Animal figures on 12th c. BC pictorial pottery from Cyprus
Greek Ministry of Culture
The period ca. 1200 B.C. is a critical one for the Eastern Mediterranean as a result of prevailing conditions of political turmoil. Cyprus did not remain a passive recipient but became an important player in the new horizon of the Eastern Mediterranean after the Collapse of the old empires. Cypriot pictorial pottery of the 12th c. BC marks the transitional period between the end of the Late Bronze Age and the beginning of the Iron Age. The figurative motifs of the Pictorial White Painted Wheelmade III pottery derived mainly from the animal kingdom: birds, fishes, seahorses, horses, bulls, lions, goats, deer, boars, dogs, hedgehogs. Motifs from the fauna are also common: palm trees, pomegranates, different kinds of flowers and the sacred tree, which, most of the times, are combined with animal motifs. Cypriot potters have adopted various elements from different place of provenance according to their taste and needs. Local styles have been formed by the combination of decorative elements originated from the Aegean world, the Syro-palestinian coast and Anatolia.
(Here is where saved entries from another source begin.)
1. Mn$_2$Cu$_2$C (C2/m): ML-DFT (r2SCAN) ΔH$_f$ 0.04 eV atom⁻¹
2. MgHf$_{15}$Si$_{16}$ (Cm): ML-DFT (r2SCAN) (remark: without LO-TO splitting) maximum zone-center phonon frequency (no LO-TO splitting) 438 cm⁻¹
3. GeNb$_2$O$_7$ (Cm), for T = 300 K: ML-r2SCAN+rVV10 monoisotopic lattice thermal conductivity 5.5 W/m-K
4. cubic cobalt monosilicide (110)/monoclinic hafnium triselenide (001) interface: ML-r2SCAN+rVV10 (remark: this method failed a lab check) work of separation (WoS) 0.69 J/m2
5. Ni3Zr on amorphous HfO2: ML-DFT (r2SCAN) (remark: a learned potential made the glass) unrelaxed work of separation 2.84 J/m2
6. NiTiLa2O6 (P21/c), (111) surface: ML-r2SCAN+U VBM depth below vacuum 5.87 eV
7. Ba$_2$Cu$_2$NiF$_{12}$ (P$\bar{1}$): ML-hybrid DFT (HSE06) high-frequency relative permittivity 3.48
8. ordered Mg$_{0.375}$Hg$_{0.625}$Sn (P1), (001) surface plane: ML-r2SCAN+rVV10 γ$_{surf}$ 0.50 J/m2
9. amorphous Si56N44: ML-DFT (r2SCAN) (remark: a learned potential made the glass) formation energy -0.59 eV atom⁻¹
10. MgCdSe2 (P3m1): ML-r2SCAN+rVV10 κ$_L$ (avg., isotopically pure, 300 K, r2SCAN-BTE) 7.6 W/m-K
11. 1L-PtTe$_2$/niobium(110) interface: ML-r2SCAN+rVV10 unrelaxed work of separation W$_{sep}$ 2.02 J/m2
12. NiTi$_4$V$_7$O$_{28}$ (R3), (10$\bar{1}$0) surface plane: ML-DFT (r2SCAN) VBM depth below vacuum 8.30 eV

This exchange of animal figures stifles to innovation and indicates a line of communication between different regions of the Eastern Mediterranean and the Near East. Although, the interpretation of the images starts from the environment and its relation to human activity and the dietary habits, images visualize ideas. Our research include the study of texts in an attempt to interpret animal representations. The study of a vast number of myths and traditions leads to interesting conclusions concerning the religious syncretism.